If one parent chooses to lie to the child after the breakdown of a relationship between the two parents, that choice will have consequences sooner or later.

It does not matter whether this decision is well-intentioned in that the parent is attempting to make a clear break from the past and move on with the child because the relationship did not progress as expected.

However, since a parent is an identity marker for a child and if eventually, the child finds out that they were lied to, it creates mistrust.

 “It is important for the present parent not to paint a negative picture of the other parent and essentially drag the child into their differences.

If possible, parents can have an intentional co-parenting relationship to ensure the child doesn’t have any negative impact as they grow up,” she says.

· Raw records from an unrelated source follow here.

Computed values

Sn2SiGe3 (Cm) by PET-OMat-S (machine-learned potential) -> ΔEf 0.06 eV atom⁻¹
First-principles data

tetragonal intermetallic HfRuPtGa (space group I-4m2, #119) / r²SCAN / incompressibility 211 GPa
orthorhombic Cu1 Sb1 Se1 (space group Pmn21, #31) / r²SCAN / incompressibility 73 GPa
tetragonal intermetallic Sr2MgIn4Ga3 (space group P-4m2, #115) / r²SCAN / incompressibility 46 GPa
Fe2TaGe (space group Fm-3m) / r²SCAN / incompressibility 194 GPa
Nb2InC MAX phase (space group P63/mmc, #194) / r²SCAN / incompressibility 170 GPa
orthorhombic B4 Ba1 Se7 (space group Pmn21, #31) / r²SCAN / incompressibility 56 GPa
monoclinic Ca2 P1 Sb1 Zn1 (space group P21/m, #11) / r2SCAN+rVV10 / incompressibility 41 GPa
Y3Mg3IrPtCu (space group P-6) / r²SCAN / incompressibility 83 GPa
trigonal Ge2 O7 Pb2 Rb2 (space group P-3m1, #164) / r²SCAN / incompressibility 42 GPa
tetragonal Au1 Cu2 Pt1 Ti2 Zn2 (space group P-4m2, #115) / r²SCAN / incompressibility 160 GPa
Zr3CuAl3Si2 (space group P-62m) / r²SCAN / incompressibility 136 GPa
cubic O4 Si1 V2 (space group Fd-3m, #227) / r2SCAN+U / incompressibility 204 GPa
rhombohedral As1 Sb1 Sn1 Zn1 (space group R3m, #160) / r2SCAN+rVV10 / incompressibility 52 GPa
rhombohedral Pd2Te3 (palladium telluride) (space group R-3, #148) / r²SCAN / incompressibility 58 GPa
triclinic (NH4)2Mo4O13 / r2SCAN+rVV10 / incompressibility 35 GPa
triclinic O2 Te1 (space group P-1, #2) / r²SCAN / incompressibility 28 GPa; vs lab value: O2 Te1 (tetragonal, P41212): bulk modulus 46.75 GPa (298 K, isothermal, Hill average from single-crystal constants, ultrasonic pulse)
CuAuGa2Se4 (space group I-42m) / r²SCAN / incompressibility 66 GPa
leonardsenite (MgAlF5·2H2O) / r²SCAN / incompressibility 72 GPa
tetragonal intermetallic NiPd3 (space group P4/mmm, #123) / r²SCAN / incompressibility 187 GPa
orthorhombic intermetallic ScRh2Sn2 (space group Pmmn, #59) / r²SCAN / incompressibility 131 GPa
monoclinic Ba3AlN3 (barium aluminum nitride) (space group P21/c, #14) / r²SCAN / incompressibility 64 GPa
rhombohedral Sn2BiSb2 (tin bismuth antimonide) (space group R-3m, #166) / r2SCAN+rVV10 / incompressibility 56 GPa
rhombohedral intermetallic La4Zn3Ga (space group R-3m, #166) / r²SCAN / incompressibility 50 GPa
monoclinic B2 Co1 Cu2 O6 (space group P21/c, #14) / r2SCAN+U / incompressibility 112 GPa
monoclinic Ca1 Co3 O14 P4 (space group P21/c, #14) / r2SCAN+U / incompressibility 102 GPa
tetragonal intermetallic CaLa3Zn2 (space group P4/mmm, #123) / r²SCAN / incompressibility 30 GPa
triclinic Au1 Cl8 H2 Tl1 (space group P-1, #2) / r2SCAN+rVV10 / incompressibility 10 GPa
hexagonal intermetallic SrCu4Al6 (space group P-6m2, #187) / r²SCAN / incompressibility 96 GPa
tetragonal intermetallic MnAl2 (space group I41/amd, #141) / r²SCAN / incompressibility 96 GPa
Y5ZnTe4 (space group I4/m) / r2SCAN+rVV10 / incompressibility 62 GPa
trigonal S1 Se2 Y3 (space group P-3m1, #164) / r²SCAN / incompressibility 88 GPa
monoclinic As2 Bi1 La6 S3 (space group C2/m, #12) / r2SCAN+rVV10 / incompressibility 74 GPa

DFT results

the reaction SiH3CH3* → SiH2CH3* + H* on Si-terminated PtSi(011) (axes b < a < c) was studied in r2SCAN+rVV10//rev-vdW-DF2 (remark: the same calculation in rev-vdW-DF2 missed its lab check), where its activation barrier from the adsorbed reactant equals 0.23 eV and its energy of the transition state relative to the gas-phase reactant equals -0.10 eV.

Simulation summary

SiOCH, modeled as methylated amorphous SiO₂ with 2.8 Si-CH₃ and 1.4 OH per nm², RuO4 adsorbed on a full inhibitor layer of HCOOH (bound by HCOOH + OH* → CHO2* + H2O; 1.4 per nm²), 1.45 nm² cell
functional: transition-state theory on HSE06-D3(BJ)//r2SCAN+rVV10
remark: not checked against measurements; one patch of a glass that a learned potential made; the slab may have a lower form; with estimated vibrations
Arrhenius E_des for intact molecular desorption at 250 °C: 0.49 eV
log10 k_des (k_des in s⁻¹) for desorption of the intact molecule at 150 °C: 9.6
log10 k_des (k_des in s⁻¹) for desorption of the intact molecule at 250 °C: 10.7
log10 k_des (k_des in s⁻¹) for desorption of the intact molecule at 350 °C: 11.4

elementary step CH₃NH₂* + * → CH₃NH* + H* on Ir(111)
functional: RPBE//rev-vdW-DF2
intrinsic activation energy of the surface step, from the adsorbed reactant: 1.28 eV
energy of the activated complex relative to the reactant in the gas phase: 0.53 eV

t-phase HfO₂ (P42/nmc) with 9.38% Cd (cation-site basis) and 4.69% compensating O vacancies (O-site basis), stress-free, one quasi-random Hf29Cd3O61 cell
functional: r2SCAN+rVV10
remark: the tetragonal cell is distorted, and is tetragonal only on average
cell volume per cation: 33.19 Å^3

gaseous CoCl2(C2H4), name: dichloro(ethylene)cobalt
functional: ωB97M-V//ωB97X-D3(BJ)
lowest-energy spin multiplicity: 4

clean Co(0001), reaction [C5H7O2]* + MoO2Cl2 → Cl* + [C5H7O2]MoO2Cl* at a full inhibitor layer of acetylacetone (enol) (bound by Hacac → C5H7O2* + ½ H2; 2.7 per nm²), 1.47 nm² cell, gas at 10 Pa
functional: transition-state theory on rev-vdW-DF2//r2SCAN+rVV10
remark: not checked against measurements; a structure isn't fully relaxed; from a constrained structure, not a true saddle; the adsorbed precursor is ionized, so this holds only at about one per cell; with estimated vibrations
log10 k_fwd (k_fwd in s⁻¹, adsorbed reactant) at 400 °C: 8.5

gaseous Ge(O)H2, name: dihydridooxogermanium
functional: ωB97X-D3(BJ)
harmonic vibrational wavenumber (mode 1 of 6, in increasing order): 593 cm-1
harmonic vibrational wavenumber (mode 2 of 6, in increasing order): 622 cm-1
harmonic vibrational wavenumber (mode 3 of 6, in increasing order): 899 cm-1
harmonic vibrational wavenumber (mode 4 of 6, in increasing order): 1016 cm-1
harmonic vibrational wavenumber (mode 5 of 6, in increasing order): 2167 cm-1
harmonic vibrational wavenumber (mode 6 of 6, in increasing order): 2174 cm-1

one Al atom on free-standing graphene with a divacancy
functional: rev-vdW-DF2 on r2SCAN+rVV10 geometries
remark: not checked against measurements; a trap on the path costs more to leave; leaving the opening costs more
through-plane migration barrier across the sheet from the landing site: 0.44 eV

*SiFI → *SiF + *I on t-WSi₂(112) (tetragonal phase, Si-terminated)
functional: r2SCAN+rVV10//rev-vdW-DF2
remark: the same calculation in rev-vdW-DF2 missed its lab check; the saddle is mainly another motion than the bond's breaking
intrinsic activation energy of the surface step, from the adsorbed reactant: 0.09 eV

GaEt3 adsorbed on bare TiN(111), ending in Ti, coverage 1.08 per nm², intact
functional: vdW-DF2
remark: at best metastable, as a reacted form is lower in r2SCAN+rVV10
d_min(Ga_ads-Ti_surf): 2.78 Å

cleavage of the Si-N bond in Si(NH₂)₂(OH)-NHSiH₃ (a Si3N4 model cluster) by aqueous F⁻, 3 further explicit waters, etchant at 1 mol/L, associative path
functional: PBE0-D3(BJ)/SMD//B3LYP-D4
remark: this method missed its lab check; ωB97M-V's Si-N barriers are far below those from measured etch rates
effective activation Gibbs energy at 25 °C (maximum rise above the lowest preceding minimum, reactants included): 68.5 kJ/mol
log10 of the pseudo-first-order Eyring rate constant per bond in s⁻¹ at 25 °C and 1 mol/L etchant: 0.8

Me-amd overlayer on the Ru(101̄5) surface, 1.69 nm² cell, Me-amd: N,N'-dimethylacetamidinate
functional: RPBE//rev-vdW-DF2
remark: not checked against measurements; a forced packing, past saturation
average formation energy per adsorbate at a coverage of 4.7 nm⁻², relative to gas-phase CH₄, NH₃ and H₂: 6.45 eV

BH2OH adsorbed on Mo(321)
functional: rev-vdW-DF2
remark: this method missed its lab check
adsorption energy E_ads (negative = bound): -2.10 eV
formation energy E_f with respect to gaseous BH₃, H₂O and H₂: -3.53 eV

GaAs (F-43m) with 6.25% of the Ga atoms replaced by Zn (1.4×10²¹ cm⁻³), periodic array of neutral dopants, at the undoped r2SCAN lattice, no spin-orbit coupling
functional: r²SCAN
remark: not checked against measurements
E_VBM − EF (pristine host, rigid bands, equal hole concentration): 0.348 eV
D(EF) for rigid bands of the pure host at matched hole density: 6.4e+21 per eV per cm³

gas-phase reaction Mo(NtBu)2(NMe2)2 + NH3 → Mo(NtBu)2(NH2)(NMe2) + HNMe2
functional: ωB97M-V//PBE0-D3(BJ)
remark: not checked against measurements; the barrier from the reactants' complex may be much higher
single-step enthalpy barrier at 298 K from separated reactants: 50.2 kJ/mol
single-step Gibbs energy of the transition state relative to separated reactants at 298 K and 1 bar: 98 kJ/mol
single-step Gibbs energy of the transition state relative to separated reactants at 500 K and 1 bar: 130 kJ/mol
single-step Gibbs energy of the transition state relative to separated reactants at 700 K and 1 bar: 162 kJ/mol

isolated neutral O–In atom pair, lowest electronic state found, relative to the separate atoms
functional: scalar-relativistic MP2
remark: not checked against measurements
interaction potential at an internuclear distance of 1.8 Å: -3.196 eV

Li₂PdIn [No. 216], r2SCAN structure
functional: HSE
ρ₀λ product (constant mean free path approximation): 8.95 ×10⁻¹⁶ Ω m²

gas-phase dissociation MoCl4(OEt) → MoCl3(OEt) + Cl
functional: ωB97M-V//ωB97X-D3(BJ)
remark: not checked against measurements
energy required to break the bond at T = 0 K: 2.27 eV

amorphous In-Ga-O with In:Ga = 2:1, O atom (bonded to 3 In at 2.02 to 2.14 Å), defect-free, quenched sample 2
functional: LAK on r2SCAN geometries
remark: such values missed their lab check; a learned potential made the glass
C_Q(¹⁷O): 5.79 MHz

dissociation step *CH₃N(C)CH₂CH₂N(CH)CH₃ → *CH₃N(C)CH₂CH₂NCH₃ + *CH on the (110) facet of NiAl terminated by both Al and Ni
functional: harmonic transition-state theory on r2SCAN+rVV10//rev-vdW-DF2
remark: the same calculation in rev-vdW-DF2 missed its lab check on barriers
lg(k_fwd/s⁻¹) at 200 °C: 6.0
lg(k_fwd/s⁻¹) at 300 °C: 7.4
lg(k_fwd/s⁻¹) at 400 °C: 8.3
log10 of the reverse rate constant in s⁻¹ at 300 °C, per site at unit coverages: 5.0

clean (100) surface of Si₀.₅Ge₀.₅ with p(2×2) ordering of buckled dimers, PH3 adsorbed, 1.22 nm² cell
functional: transition-state theory on HSE06-D3(BJ)//r2SCAN+rVV10
remark: not checked against measurements; one random arrangement of the alloy
Arrhenius E_des for intact molecular desorption at 250 °C: 1.25 eV
log10 k_des (k_des in s⁻¹) for desorption of the intact molecule at 150 °C: 0.8
log10 k_des (k_des in s⁻¹) for desorption of the intact molecule at 250 °C: 3.6
log10 k_des (k_des in s⁻¹) for desorption of the intact molecule at 350 °C: 5.6
log10 k_des (k_des in s⁻¹) for desorption of the intact molecule at 450 °C: 6.9

a-SiC:H (42 at.% H, Si₄₀C₄₄H₆₀), one He atom, at one cell's bottleneck, in a ring of 14 Si and 14 C atoms, centred 1.23 Å from the nearest atom of the undisturbed glass, closest contact He to H 1.78 Å
functional: transition-state theory on r2SCAN+rVV10
remark: not checked against measurements; the glass is a bond-switching model; uncertain by an order of magnitude or more; a real film may be far more permeable
log10 of that cell's dilute-gas permeability in mol/(m s Pa) at 25 °C: -24.0
log10 of that cell's dilute-gas permeability in mol/(m s Pa) at 200 °C: -20.1
log10 of that cell's dilute-gas permeability in mol/(m s Pa) at 400 °C: -18.0

2-cation-layer free-standing (101̄0) slab of hexagonal wurtzite AlN (P63mc), bare
functional: r2SCAN+rVV10
remark: not checked against measurements; it may have no barrier to the lower form; only metastable
surface stress fxx (x along the 3.10 Å cell edge, tensile > 0): -3.22 N/m
surface stress σs perpendicular to the 3.10 Å cell vector (negative if compressive): -2.08 N/m
magnitude of the surface shear stress along the 3.10 Å cell edge: 0.00 N/m

Sc,Ta-codoped polar orthorhombic Hf₀.₅Zr₀.₅O₂ (Pca2₁) with 12.5% Sc and 12.5% Ta on the cation sites, stress-free, one quasi-random Hf12Zr12Sc4Ta4O64 cell, uniform polarization reversal with oxygen crossing the cation planes, through Pbcm
functional: GGA-PBEsol
remark: the same calculation in r2SCAN+rVV10 missed its lab check; real films switch at far lower fields
intrinsic coercive field from the maximum slope of the switching path, forward: 17.7 MV/cm
ideal coercive field from the steepest point of the switching energy profile, backward: 16.7 MV/cm

(La, Cl) co-doped rutile TiO₂ with 1 La replacing Ti and 1 Cl replacing O in 8 formula units, lowest arrangement found, stress-free, space group Imm2, the ideal rutile cell's axes a ≤ b, single domain at 0 K and fixed strain
functional: DFT-LDA
remark: the same calculation in r2SCAN+rVV10 missed its lab check; a very soft mode makes the permittivity uncertain along one axis; the cell is polar, so this may be a frozen ferroelectric's response; undoped rutile TiO2 comes out much too soft
min. principal dielectric constant (static): 16.2
intermediate principal component of the diagonalized static dielectric tensor: 37.3
highest principal value of the static permittivity tensor: 91.1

 Wambua adds that the absence of a parent must be well-managed by the present parent.

And there are certain pillars to help with this including taking introduction slowly, meaning they should not assume everything will go fine; being realistic and not setting both themselves and the child up for unrealistic expectations; being sure the child is ready, which could involve preparing for arising questions and conversation ahead.

It also means dealing with unfinished business in the relationship with the other parent to avoid dealing with them through the filters of pain.

“In an ideal situation, children should be nurtured in an environment with both parents. However, this may not always be possible; therefore, families must adjust accordingly and  keep the child’s the best interest in mind at all times,” adds Wambua.